■ What is required ■
Restate verbatim the span of lines below between the line with "Zr 6.622 -4.958 11.23" and the line with "O 3.323 -6.164 13.81", including those two lines, and only that span.

(Supplied data Opens)

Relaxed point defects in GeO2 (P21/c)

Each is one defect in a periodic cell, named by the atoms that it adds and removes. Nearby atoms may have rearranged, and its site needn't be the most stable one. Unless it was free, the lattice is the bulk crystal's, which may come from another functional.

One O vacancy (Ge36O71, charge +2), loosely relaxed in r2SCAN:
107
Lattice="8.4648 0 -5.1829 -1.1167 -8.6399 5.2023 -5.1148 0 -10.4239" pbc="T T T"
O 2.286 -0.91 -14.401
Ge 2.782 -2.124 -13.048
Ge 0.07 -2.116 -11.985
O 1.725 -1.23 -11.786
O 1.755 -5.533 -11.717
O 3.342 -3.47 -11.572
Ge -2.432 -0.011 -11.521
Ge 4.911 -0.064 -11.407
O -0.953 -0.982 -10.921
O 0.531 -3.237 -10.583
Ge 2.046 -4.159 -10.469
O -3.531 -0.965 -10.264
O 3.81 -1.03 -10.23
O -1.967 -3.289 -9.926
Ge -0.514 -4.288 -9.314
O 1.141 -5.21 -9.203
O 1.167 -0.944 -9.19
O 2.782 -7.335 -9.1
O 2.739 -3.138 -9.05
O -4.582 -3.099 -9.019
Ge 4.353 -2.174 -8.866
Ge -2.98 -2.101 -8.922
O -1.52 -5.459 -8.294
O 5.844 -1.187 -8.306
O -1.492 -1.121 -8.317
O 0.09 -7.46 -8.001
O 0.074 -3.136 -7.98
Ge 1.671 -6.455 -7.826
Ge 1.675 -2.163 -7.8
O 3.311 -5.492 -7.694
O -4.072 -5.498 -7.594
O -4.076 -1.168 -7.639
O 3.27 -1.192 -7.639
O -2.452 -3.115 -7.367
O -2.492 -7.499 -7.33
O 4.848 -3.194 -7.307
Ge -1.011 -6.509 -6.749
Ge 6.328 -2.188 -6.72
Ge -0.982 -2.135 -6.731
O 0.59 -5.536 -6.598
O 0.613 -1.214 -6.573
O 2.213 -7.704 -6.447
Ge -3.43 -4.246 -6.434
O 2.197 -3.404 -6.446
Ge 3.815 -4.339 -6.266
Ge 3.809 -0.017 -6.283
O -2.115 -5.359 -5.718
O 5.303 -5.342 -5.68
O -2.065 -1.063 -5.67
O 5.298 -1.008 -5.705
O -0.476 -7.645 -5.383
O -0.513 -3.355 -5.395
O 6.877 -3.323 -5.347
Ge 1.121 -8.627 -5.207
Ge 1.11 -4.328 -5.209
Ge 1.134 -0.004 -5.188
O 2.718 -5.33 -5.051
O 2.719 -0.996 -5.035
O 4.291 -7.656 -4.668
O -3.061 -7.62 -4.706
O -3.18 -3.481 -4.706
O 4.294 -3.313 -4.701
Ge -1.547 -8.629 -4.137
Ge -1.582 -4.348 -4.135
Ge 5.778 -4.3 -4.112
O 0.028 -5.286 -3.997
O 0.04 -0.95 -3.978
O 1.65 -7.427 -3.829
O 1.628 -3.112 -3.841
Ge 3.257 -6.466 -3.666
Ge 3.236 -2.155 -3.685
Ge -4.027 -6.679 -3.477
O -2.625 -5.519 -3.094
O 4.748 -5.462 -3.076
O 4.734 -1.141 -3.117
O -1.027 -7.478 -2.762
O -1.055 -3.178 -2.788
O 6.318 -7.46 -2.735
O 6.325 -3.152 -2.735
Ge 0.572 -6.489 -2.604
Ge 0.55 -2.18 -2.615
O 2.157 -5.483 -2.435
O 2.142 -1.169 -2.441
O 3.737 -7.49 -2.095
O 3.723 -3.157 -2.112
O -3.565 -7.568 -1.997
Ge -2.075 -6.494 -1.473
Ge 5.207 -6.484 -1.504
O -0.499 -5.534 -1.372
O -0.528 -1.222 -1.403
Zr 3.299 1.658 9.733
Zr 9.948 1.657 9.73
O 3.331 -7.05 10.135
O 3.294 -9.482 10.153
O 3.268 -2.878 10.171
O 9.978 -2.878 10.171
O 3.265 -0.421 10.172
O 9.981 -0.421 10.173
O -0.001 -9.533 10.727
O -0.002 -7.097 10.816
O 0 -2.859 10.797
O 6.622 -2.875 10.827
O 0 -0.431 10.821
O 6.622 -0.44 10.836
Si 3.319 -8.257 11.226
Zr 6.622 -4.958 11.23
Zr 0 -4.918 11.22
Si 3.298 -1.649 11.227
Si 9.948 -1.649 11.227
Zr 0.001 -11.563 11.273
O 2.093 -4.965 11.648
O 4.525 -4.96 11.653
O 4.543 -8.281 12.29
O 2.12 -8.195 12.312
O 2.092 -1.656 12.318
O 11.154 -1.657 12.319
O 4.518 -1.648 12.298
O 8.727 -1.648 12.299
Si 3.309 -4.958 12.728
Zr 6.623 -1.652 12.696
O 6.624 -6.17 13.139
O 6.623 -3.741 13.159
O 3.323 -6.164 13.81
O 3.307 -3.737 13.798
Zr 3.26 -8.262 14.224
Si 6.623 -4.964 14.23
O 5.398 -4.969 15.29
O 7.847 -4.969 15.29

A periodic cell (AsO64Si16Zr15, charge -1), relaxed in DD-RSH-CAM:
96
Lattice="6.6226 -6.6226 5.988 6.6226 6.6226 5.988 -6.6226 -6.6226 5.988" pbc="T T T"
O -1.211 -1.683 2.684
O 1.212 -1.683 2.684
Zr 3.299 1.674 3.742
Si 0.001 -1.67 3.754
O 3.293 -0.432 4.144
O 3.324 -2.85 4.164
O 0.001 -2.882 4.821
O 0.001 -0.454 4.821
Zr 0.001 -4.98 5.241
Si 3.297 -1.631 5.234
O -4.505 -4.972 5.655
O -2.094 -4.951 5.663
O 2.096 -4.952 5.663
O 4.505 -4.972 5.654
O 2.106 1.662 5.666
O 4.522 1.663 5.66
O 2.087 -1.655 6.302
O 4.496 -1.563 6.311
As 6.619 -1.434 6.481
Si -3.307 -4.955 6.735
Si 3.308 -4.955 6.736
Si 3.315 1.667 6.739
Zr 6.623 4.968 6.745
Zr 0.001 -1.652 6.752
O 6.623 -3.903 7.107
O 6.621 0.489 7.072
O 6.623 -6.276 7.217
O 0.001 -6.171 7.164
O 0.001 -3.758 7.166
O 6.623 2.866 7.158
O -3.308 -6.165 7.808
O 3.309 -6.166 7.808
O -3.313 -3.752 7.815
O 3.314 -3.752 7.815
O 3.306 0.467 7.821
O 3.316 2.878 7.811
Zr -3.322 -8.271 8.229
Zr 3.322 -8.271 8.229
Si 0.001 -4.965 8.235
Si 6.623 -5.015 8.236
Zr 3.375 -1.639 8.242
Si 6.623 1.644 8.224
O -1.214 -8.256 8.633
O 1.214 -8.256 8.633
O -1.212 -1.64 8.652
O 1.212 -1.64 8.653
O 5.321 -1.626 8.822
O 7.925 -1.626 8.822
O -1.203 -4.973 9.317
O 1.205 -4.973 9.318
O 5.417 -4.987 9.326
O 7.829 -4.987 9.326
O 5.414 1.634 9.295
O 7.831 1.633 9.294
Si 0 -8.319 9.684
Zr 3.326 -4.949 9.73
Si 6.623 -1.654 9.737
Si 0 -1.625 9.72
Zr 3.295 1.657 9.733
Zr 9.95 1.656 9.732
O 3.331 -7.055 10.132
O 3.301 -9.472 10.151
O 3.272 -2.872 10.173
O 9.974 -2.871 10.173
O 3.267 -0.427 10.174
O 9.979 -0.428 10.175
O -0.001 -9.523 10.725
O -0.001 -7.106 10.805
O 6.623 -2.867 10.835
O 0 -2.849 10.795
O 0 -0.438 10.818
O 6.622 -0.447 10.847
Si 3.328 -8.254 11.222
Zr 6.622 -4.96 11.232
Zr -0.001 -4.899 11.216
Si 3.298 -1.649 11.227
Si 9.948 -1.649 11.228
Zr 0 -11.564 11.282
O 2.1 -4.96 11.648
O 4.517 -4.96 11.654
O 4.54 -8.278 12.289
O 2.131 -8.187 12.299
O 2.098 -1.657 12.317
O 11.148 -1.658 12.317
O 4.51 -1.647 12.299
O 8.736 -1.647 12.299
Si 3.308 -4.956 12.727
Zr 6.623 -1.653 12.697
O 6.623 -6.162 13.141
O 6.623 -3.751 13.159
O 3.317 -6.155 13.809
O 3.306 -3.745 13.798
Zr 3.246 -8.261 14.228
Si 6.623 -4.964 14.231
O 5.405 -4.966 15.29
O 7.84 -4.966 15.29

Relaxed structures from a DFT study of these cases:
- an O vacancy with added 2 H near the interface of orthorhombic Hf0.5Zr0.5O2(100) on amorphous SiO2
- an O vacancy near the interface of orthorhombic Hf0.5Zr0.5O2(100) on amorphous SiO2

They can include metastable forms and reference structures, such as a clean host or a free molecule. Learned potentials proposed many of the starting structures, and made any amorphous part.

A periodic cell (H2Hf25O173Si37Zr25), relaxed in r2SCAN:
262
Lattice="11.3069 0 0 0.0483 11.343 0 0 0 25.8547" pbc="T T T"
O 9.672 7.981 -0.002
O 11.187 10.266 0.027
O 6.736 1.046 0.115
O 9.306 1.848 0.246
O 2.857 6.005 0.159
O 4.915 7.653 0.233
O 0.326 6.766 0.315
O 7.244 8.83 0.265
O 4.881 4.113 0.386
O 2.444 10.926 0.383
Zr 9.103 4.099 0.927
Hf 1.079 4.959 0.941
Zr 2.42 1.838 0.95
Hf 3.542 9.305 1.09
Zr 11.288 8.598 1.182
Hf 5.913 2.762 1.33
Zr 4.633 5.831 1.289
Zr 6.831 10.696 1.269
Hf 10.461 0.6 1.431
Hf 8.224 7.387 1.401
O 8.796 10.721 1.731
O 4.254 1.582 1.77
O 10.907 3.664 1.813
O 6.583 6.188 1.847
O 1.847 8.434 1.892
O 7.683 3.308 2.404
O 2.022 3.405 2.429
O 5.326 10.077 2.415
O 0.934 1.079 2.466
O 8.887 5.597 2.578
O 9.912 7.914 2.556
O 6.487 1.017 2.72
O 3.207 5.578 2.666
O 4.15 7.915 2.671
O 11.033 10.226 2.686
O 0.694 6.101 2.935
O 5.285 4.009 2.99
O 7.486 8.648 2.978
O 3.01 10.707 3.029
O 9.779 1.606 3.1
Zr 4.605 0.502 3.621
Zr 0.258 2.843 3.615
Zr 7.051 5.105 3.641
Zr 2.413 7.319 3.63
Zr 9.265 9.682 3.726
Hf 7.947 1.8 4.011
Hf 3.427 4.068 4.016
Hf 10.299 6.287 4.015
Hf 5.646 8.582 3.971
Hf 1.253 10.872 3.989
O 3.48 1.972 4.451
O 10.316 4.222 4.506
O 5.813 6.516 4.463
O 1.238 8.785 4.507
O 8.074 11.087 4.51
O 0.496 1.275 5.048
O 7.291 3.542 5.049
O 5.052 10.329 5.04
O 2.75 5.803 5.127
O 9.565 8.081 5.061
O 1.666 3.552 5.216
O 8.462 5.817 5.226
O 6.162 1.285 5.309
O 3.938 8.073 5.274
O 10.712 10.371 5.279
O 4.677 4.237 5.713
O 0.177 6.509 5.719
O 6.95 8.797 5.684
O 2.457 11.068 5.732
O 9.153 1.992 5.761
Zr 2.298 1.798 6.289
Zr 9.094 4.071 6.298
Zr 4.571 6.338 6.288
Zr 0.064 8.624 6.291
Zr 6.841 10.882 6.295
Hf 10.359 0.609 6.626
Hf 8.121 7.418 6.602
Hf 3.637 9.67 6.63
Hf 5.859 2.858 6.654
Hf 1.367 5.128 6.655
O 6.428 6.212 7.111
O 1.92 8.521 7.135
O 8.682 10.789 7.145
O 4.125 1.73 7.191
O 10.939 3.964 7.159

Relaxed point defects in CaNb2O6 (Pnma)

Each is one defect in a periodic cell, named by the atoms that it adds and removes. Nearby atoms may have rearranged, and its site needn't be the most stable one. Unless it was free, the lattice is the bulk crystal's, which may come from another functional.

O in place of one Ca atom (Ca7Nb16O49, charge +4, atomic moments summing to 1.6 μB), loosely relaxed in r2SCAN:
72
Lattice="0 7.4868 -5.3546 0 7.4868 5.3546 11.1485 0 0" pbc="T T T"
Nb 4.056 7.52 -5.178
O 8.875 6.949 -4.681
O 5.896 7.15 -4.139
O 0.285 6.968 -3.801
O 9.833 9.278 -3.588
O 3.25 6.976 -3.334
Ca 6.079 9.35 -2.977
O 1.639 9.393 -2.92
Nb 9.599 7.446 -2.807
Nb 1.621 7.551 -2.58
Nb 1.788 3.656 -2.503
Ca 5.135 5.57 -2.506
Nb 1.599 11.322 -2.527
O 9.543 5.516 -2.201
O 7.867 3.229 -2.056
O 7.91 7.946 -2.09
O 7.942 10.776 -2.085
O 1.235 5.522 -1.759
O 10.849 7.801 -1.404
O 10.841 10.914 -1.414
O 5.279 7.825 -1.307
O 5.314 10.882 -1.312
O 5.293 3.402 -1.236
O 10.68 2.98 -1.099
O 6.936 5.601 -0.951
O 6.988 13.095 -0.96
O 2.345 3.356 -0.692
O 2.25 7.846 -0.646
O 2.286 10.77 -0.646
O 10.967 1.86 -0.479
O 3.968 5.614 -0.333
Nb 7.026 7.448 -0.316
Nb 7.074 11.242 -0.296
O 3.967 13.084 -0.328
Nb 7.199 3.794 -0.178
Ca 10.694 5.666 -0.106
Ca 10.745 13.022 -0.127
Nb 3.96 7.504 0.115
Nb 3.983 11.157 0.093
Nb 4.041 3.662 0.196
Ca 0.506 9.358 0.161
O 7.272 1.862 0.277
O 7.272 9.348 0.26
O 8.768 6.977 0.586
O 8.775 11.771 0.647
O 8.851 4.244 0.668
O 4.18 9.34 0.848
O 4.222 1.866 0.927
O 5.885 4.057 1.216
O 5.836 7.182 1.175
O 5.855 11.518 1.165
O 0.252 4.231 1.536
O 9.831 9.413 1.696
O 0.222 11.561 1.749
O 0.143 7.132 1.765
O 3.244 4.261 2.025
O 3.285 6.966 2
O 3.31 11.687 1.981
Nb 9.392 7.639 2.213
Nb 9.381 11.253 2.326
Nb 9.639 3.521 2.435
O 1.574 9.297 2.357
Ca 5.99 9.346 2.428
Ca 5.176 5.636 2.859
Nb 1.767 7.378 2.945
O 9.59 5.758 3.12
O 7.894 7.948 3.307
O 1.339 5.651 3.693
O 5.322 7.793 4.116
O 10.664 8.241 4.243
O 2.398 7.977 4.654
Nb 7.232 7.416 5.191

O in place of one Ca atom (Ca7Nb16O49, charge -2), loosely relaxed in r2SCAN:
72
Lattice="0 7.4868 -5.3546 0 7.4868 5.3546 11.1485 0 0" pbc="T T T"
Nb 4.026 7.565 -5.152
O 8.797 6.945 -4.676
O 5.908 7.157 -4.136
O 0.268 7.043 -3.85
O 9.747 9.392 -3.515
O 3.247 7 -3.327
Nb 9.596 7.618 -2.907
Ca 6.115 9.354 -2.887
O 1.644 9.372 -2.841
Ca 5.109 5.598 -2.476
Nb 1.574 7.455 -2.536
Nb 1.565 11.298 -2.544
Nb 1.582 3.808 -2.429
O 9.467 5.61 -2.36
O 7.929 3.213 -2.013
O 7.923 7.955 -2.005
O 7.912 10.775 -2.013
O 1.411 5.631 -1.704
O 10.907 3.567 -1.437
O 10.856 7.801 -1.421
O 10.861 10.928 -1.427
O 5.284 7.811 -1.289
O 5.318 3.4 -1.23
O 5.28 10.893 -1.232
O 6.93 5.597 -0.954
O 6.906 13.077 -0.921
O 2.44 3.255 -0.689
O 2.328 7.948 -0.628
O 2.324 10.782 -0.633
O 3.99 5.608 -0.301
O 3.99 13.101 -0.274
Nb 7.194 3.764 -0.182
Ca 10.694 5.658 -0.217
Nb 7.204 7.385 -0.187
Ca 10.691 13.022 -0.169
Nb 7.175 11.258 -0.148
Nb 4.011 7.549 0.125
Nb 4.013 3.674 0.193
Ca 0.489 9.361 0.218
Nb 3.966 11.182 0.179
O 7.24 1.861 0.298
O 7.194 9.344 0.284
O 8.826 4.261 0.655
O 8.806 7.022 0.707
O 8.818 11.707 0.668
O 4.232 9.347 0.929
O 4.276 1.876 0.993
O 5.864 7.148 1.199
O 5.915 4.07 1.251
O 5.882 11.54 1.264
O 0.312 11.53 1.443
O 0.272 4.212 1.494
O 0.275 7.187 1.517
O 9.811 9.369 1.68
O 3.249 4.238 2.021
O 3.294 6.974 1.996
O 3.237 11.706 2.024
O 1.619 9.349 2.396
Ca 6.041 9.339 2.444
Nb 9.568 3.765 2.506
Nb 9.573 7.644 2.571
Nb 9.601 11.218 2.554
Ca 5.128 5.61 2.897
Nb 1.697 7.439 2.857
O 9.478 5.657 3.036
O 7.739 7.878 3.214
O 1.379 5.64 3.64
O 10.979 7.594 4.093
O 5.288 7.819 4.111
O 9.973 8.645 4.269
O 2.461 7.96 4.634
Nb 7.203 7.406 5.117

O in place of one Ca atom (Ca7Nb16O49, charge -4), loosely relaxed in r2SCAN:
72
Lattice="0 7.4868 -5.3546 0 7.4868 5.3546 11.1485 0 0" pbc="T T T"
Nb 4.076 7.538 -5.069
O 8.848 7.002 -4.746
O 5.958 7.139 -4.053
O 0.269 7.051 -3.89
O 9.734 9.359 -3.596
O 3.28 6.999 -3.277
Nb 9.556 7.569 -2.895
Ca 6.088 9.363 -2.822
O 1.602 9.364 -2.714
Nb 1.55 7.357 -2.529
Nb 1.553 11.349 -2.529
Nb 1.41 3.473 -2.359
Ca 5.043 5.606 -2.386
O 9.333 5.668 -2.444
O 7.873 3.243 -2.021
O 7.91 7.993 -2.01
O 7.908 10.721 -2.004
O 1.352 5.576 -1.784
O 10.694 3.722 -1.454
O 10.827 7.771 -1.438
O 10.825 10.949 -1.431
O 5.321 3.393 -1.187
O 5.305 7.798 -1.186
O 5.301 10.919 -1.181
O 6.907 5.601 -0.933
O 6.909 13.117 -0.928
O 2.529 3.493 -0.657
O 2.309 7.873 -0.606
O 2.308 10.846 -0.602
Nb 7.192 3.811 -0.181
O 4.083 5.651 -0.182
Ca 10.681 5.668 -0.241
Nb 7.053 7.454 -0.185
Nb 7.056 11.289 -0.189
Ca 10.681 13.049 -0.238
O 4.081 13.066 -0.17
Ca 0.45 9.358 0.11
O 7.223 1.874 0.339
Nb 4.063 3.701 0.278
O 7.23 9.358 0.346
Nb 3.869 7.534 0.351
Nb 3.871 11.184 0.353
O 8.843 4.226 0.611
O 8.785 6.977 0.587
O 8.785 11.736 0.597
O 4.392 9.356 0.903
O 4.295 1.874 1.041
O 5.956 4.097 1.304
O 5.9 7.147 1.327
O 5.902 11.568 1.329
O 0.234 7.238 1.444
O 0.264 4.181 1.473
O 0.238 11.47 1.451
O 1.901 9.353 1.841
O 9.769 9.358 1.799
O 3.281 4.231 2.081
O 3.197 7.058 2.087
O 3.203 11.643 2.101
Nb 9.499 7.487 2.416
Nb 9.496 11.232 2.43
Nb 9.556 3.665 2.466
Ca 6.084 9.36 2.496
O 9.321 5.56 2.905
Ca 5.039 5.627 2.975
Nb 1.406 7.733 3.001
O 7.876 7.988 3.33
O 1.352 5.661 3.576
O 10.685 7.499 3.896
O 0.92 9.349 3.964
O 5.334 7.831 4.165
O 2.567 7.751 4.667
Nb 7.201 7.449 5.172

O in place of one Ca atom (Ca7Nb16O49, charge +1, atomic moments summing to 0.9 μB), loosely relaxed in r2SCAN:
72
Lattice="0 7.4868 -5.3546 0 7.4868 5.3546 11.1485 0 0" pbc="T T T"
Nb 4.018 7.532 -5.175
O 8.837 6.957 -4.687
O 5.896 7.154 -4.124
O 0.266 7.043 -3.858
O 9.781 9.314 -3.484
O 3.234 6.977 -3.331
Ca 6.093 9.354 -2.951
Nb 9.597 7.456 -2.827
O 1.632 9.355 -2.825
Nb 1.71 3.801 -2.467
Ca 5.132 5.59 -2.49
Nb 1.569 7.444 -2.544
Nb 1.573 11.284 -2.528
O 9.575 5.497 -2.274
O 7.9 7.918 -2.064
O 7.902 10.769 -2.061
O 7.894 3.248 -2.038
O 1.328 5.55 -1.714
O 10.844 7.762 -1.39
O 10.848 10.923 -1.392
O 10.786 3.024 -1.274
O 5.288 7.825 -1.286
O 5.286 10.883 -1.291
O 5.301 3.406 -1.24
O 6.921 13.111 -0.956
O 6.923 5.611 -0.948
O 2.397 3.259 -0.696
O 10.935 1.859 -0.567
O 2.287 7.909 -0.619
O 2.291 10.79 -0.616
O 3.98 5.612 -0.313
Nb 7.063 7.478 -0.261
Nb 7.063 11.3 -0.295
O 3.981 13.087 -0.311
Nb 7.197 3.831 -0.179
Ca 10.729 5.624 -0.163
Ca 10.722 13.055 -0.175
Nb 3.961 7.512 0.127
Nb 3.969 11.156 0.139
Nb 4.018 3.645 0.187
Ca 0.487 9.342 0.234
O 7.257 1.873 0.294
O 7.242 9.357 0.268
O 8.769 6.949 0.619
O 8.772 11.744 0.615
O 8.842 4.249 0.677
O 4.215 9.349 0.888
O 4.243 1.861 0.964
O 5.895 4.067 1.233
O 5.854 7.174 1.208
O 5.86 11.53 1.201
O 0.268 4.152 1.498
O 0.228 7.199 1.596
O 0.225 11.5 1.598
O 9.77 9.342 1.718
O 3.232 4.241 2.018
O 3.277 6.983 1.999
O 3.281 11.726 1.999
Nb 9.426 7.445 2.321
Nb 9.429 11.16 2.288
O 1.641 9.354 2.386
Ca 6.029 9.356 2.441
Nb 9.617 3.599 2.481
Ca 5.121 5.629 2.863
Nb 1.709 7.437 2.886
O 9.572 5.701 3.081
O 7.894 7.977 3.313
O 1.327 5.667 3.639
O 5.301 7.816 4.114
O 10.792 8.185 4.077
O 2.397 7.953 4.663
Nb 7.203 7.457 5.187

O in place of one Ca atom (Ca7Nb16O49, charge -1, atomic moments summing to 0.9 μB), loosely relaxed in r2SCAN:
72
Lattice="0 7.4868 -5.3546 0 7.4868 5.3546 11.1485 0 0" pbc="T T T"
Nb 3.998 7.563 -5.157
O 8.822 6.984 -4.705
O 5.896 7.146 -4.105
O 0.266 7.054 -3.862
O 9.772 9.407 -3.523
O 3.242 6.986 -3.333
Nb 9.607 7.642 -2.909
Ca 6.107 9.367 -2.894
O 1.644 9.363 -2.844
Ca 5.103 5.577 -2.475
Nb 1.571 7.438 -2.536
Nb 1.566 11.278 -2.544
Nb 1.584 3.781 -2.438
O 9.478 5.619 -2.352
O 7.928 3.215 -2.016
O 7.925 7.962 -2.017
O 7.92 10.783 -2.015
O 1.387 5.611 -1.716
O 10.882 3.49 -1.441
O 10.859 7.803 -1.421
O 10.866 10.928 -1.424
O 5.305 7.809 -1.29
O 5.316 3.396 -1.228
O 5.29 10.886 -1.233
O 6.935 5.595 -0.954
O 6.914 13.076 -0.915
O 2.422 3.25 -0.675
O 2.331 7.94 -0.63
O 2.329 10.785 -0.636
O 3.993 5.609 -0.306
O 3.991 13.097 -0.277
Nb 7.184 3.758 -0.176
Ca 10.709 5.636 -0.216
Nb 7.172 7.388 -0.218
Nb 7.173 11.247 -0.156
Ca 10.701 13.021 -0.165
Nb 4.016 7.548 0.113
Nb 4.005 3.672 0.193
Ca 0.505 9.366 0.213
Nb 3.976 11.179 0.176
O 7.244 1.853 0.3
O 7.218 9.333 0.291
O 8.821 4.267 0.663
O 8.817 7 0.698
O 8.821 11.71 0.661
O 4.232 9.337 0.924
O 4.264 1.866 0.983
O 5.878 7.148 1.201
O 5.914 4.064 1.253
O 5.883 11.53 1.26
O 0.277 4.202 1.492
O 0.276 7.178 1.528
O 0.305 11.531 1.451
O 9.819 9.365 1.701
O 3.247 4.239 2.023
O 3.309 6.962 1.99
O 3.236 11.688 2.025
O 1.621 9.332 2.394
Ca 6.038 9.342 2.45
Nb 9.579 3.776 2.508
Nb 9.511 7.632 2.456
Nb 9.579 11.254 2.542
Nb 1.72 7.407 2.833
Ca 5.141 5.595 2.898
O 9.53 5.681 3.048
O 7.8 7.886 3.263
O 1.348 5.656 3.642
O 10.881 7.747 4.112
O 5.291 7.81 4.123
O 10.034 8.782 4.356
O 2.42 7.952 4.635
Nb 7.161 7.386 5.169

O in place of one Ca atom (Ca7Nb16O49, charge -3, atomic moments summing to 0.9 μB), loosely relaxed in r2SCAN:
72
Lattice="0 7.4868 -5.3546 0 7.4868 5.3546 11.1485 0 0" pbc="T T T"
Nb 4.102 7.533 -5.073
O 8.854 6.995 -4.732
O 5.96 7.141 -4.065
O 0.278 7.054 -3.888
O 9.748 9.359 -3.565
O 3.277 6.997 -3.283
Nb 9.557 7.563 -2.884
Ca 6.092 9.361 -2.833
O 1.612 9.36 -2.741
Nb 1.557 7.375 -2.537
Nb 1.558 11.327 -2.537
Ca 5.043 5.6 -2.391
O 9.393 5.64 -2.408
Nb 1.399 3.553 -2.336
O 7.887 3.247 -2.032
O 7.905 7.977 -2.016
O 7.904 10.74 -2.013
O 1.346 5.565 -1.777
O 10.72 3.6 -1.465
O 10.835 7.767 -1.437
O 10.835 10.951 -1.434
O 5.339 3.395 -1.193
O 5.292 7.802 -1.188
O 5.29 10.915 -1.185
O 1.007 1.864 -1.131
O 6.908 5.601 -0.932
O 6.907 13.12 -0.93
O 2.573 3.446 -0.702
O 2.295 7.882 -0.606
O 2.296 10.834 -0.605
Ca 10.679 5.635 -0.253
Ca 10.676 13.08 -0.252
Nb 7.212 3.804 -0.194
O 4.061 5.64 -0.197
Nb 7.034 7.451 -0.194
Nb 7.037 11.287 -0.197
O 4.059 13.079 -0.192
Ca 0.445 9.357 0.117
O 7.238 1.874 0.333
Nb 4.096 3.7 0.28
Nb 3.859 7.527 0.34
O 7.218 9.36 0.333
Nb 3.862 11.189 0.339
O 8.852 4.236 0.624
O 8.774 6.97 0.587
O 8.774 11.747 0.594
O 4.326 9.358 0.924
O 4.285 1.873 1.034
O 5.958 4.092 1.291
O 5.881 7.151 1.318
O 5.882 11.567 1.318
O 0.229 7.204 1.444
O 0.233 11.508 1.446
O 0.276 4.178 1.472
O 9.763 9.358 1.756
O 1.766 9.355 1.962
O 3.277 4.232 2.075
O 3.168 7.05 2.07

(Supplied data Closes)

■ Response to the task ■
Zr 6.622 -4.958 11.23
Zr 0 -4.918 11.22
Si 3.298 -1.649 11.227
Si 9.948 -1.649 11.227
Zr 0.001 -11.563 11.273
O 2.093 -4.965 11.648
O 4.525 -4.96 11.653
O 4.543 -8.281 12.29
O 2.12 -8.195 12.312
O 2.092 -1.656 12.318
O 11.154 -1.657 12.319
O 4.518 -1.648 12.298
O 8.727 -1.648 12.299
Si 3.309 -4.958 12.728
Zr 6.623 -1.652 12.696
O 6.624 -6.17 13.139
O 6.623 -3.741 13.159
O 3.323 -6.164 13.81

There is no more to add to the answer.